#### How to complete this task:
Each line of the material below should be retyped precisely as it appears.

#### Data block:

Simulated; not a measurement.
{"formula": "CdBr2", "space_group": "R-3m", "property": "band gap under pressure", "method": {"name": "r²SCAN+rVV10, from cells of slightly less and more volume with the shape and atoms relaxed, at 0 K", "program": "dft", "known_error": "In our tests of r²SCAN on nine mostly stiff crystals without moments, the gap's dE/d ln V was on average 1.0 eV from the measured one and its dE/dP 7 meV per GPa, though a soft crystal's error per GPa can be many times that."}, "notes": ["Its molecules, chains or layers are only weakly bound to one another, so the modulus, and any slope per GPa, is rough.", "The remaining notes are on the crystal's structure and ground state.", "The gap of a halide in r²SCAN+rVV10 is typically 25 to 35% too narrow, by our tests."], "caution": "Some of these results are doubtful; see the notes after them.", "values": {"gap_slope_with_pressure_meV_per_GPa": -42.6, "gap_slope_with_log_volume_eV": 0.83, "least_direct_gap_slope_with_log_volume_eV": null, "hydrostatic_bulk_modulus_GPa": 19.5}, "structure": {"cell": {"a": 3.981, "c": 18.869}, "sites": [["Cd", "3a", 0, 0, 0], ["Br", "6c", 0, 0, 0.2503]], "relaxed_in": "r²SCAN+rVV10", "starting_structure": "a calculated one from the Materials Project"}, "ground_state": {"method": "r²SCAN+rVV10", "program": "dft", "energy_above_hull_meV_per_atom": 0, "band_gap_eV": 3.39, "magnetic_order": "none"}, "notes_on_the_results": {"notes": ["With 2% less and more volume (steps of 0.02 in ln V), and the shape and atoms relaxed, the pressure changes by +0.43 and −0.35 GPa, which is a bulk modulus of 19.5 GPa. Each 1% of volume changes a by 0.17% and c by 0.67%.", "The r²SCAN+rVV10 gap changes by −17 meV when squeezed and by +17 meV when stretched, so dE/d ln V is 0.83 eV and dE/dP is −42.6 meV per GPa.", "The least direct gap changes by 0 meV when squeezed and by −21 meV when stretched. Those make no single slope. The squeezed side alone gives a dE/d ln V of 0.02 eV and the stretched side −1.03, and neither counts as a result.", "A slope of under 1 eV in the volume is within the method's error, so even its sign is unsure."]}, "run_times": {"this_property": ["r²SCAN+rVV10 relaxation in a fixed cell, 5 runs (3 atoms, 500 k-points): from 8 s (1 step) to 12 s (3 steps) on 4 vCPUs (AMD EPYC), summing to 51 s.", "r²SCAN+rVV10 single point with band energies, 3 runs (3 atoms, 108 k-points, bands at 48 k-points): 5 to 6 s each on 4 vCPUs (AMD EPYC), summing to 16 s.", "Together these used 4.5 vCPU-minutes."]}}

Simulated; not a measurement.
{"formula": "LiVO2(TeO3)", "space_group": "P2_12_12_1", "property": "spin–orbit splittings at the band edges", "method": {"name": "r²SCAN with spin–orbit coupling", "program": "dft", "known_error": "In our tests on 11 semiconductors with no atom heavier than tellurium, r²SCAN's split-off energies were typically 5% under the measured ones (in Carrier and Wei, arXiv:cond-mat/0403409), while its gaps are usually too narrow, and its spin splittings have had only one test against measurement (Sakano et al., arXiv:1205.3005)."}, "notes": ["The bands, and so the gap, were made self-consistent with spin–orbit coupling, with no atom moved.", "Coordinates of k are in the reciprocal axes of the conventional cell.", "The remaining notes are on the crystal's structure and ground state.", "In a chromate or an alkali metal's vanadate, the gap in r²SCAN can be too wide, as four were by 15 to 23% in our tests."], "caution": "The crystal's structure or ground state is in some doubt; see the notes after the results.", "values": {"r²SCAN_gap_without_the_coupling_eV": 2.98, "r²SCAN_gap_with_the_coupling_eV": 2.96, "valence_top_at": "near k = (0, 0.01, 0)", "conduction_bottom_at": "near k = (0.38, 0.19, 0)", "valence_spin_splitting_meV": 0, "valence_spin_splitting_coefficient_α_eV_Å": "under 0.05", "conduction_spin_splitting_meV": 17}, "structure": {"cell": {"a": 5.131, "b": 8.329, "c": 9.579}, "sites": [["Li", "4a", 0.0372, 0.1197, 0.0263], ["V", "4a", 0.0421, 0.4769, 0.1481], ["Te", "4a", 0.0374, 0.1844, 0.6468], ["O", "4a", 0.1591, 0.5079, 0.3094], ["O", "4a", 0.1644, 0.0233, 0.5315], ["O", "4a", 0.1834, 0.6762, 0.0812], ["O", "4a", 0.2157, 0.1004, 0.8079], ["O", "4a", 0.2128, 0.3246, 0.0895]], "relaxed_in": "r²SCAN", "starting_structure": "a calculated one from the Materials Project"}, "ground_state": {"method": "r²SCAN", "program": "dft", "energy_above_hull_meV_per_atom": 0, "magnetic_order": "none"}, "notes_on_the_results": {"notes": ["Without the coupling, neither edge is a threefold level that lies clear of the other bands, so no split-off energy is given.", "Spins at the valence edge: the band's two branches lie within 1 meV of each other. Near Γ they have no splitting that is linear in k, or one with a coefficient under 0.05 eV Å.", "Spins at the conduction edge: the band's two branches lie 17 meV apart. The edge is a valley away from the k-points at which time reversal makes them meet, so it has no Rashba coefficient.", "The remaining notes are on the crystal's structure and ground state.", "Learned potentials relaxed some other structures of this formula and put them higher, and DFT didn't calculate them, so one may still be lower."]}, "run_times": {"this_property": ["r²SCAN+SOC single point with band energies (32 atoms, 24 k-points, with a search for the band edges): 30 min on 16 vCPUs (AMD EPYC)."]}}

#### Task answer:
Simulated; not a measurement.
{"formula": "CdBr2", "space_group": "R-3m", "property": "band gap under pressure", "method": {"name": "r²SCAN+rVV10, from cells of slightly less and more volume with the shape and atoms relaxed, at 0 K", "program": "dft", "known_error": "In our tests of r²SCAN on nine mostly stiff crystals without moments, the gap's dE/d ln V was on average 1.0 eV from the measured one and its dE/dP 7 meV per GPa, though a soft crystal's error per GPa can be many times that."}, "notes": ["Its molecules, chains or layers are only weakly bound to one another, so the modulus, and any slope per GPa, is rough.", "The remaining notes are on the crystal's structure and ground state.", "The gap of a halide in r²SCAN+rVV10 is typically 25 to 35% too narrow, by our tests."], "caution": "Some of these results are doubtful; see the notes after them.", "values": {"gap_slope_with_pressure_meV_per_GPa": -42.6, "gap_slope_with_log_volume_eV": 0.83, "least_direct_gap_slope_with_log_volume_eV": null, "hydrostatic_bulk_modulus_GPa": 19.5}, "structure": {"cell": {"a": 3.981, "c": 18.869}, "sites": [["Cd", "3a", 0, 0, 0], ["Br", "6c", 0, 0, 0.2503]], "relaxed_in": "r²SCAN+rVV10", "starting_structure": "a calculated one from the Materials Project"}, "ground_state": {"method": "r²SCAN+rVV10", "program": "dft", "energy_above_hull_meV_per_atom": 0, "band_gap_eV": 3.39, "magnetic_order": "none"}, "notes_on_the_results": {"notes": ["With 2% less and more volume (steps of 0.02 in ln V), and the shape and atoms relaxed, the pressure changes by +0.43 and −0.35 GPa, which is a bulk modulus of 19.5 GPa. Each 1% of volume changes a by 0.17% and c by 0.67%.", "The r²SCAN+rVV10 gap changes by −17 meV when squeezed and by +17 meV when stretched, so dE/d ln V is 0.83 eV and dE/dP is −42.6 meV per GPa.", "The least direct gap changes by 0 meV when squeezed and by −21 meV when stretched. Those make no single slope. The squeezed side alone gives a dE/d ln V of 0.02 eV and the stretched side −1.03, and neither counts as a result.", "A slope of under 1 eV in the volume is within the method's error, so even its sign is unsure."]}, "run_times": {"this_property": ["r²SCAN+rVV10 relaxation in a fixed cell, 5 runs (3 atoms, 500 k-points): from 8 s (1 step) to 12 s (3 steps) on 4 vCPUs (AMD EPYC), summing to 51 s.", "r²SCAN+rVV10 single point with band energies, 3 runs (3 atoms, 108 k-points, bands at 48 k-points): 5 to 6 s each on 4 vCPUs (AMD EPYC), summing to 16 s.", "Together these used 4.5 vCPU-minutes."]}}

Simulated; not a measurement.
{"formula": "LiVO2(TeO3)", "space_group": "P2_12_12_1", "property": "spin–orbit splittings at the band edges", "method": {"name": "r²SCAN with spin–orbit coupling", "program": "dft", "known_error": "In our tests on 11 semiconductors with no atom heavier than tellurium, r²SCAN's split-off energies were typically 5% under the measured ones (in Carrier and Wei, arXiv:cond-mat/0403409), while its gaps are usually too narrow, and its spin splittings have had only one test against measurement (Sakano et al., arXiv:1205.3005)."}, "notes": ["The bands, and so the gap, were made self-consistent with spin–orbit coupling, with no atom moved.", "Coordinates of k are in the reciprocal axes of the conventional cell.", "The remaining notes are on the crystal's structure and ground state.", "In a chromate or an alkali metal's vanadate, the gap in r²SCAN can be too wide, as four were by 15 to 23% in our tests."], "caution": "The crystal's structure or ground state is in some doubt; see the notes after the results.", "values": {"r²SCAN_gap_without_the_coupling_eV": 2.98, "r²SCAN_gap_with_the_coupling_eV": 2.96, "valence_top_at": "near k = (0, 0.01, 0)", "conduction_bottom_at": "near k = (0.38, 0.19, 0)", "valence_spin_splitting_meV": 0, "valence_spin_splitting_coefficient_α_eV_Å": "under 0.05", "conduction_spin_splitting_meV": 17}, "structure": {"cell": {"a": 5.131, "b": 8.329, "c": 9.579}, "sites": [["Li", "4a", 0.0372, 0.1197, 0.0263], ["V", "4a", 0.0421, 0.4769, 0.1481], ["Te", "4a", 0.0374, 0.1844, 0.6468], ["O", "4a", 0.1591, 0.5079, 0.3094], ["O", "4a", 0.1644, 0.0233, 0.5315], ["O", "4a", 0.1834, 0.6762, 0.0812], ["O", "4a", 0.2157, 0.1004, 0.8079], ["O", "4a", 0.2128, 0.3246, 0.0895]], "relaxed_in": "r²SCAN", "starting_structure": "a calculated one from the Materials Project"}, "ground_state": {"method": "r²SCAN", "program": "dft", "energy_above_hull_meV_per_atom": 0, "magnetic_order": "none"}, "notes_on_the_results": {"notes": ["Without the coupling, neither edge is a threefold level that lies clear of the other bands, so no split-off energy is given.", "Spins at the valence edge: the band's two branches lie within 1 meV of each other. Near Γ they have no splitting that is linear in k, or one with a coefficient under 0.05 eV Å.", "Spins at the conduction edge: the band's two branches lie 17 meV apart. The edge is a valley away from the k-points at which time reversal makes them meet, so it has no Rashba coefficient.", "The remaining notes are on the crystal's structure and ground state.", "Learned potentials relaxed some other structures of this formula and put them higher, and DFT didn't calculate them, so one may still be lower."]}, "run_times": {"this_property": ["r²SCAN+SOC single point with band energies (32 atoms, 24 k-points, with a search for the band edges): 30 min on 16 vCPUs (AMD EPYC)."]}}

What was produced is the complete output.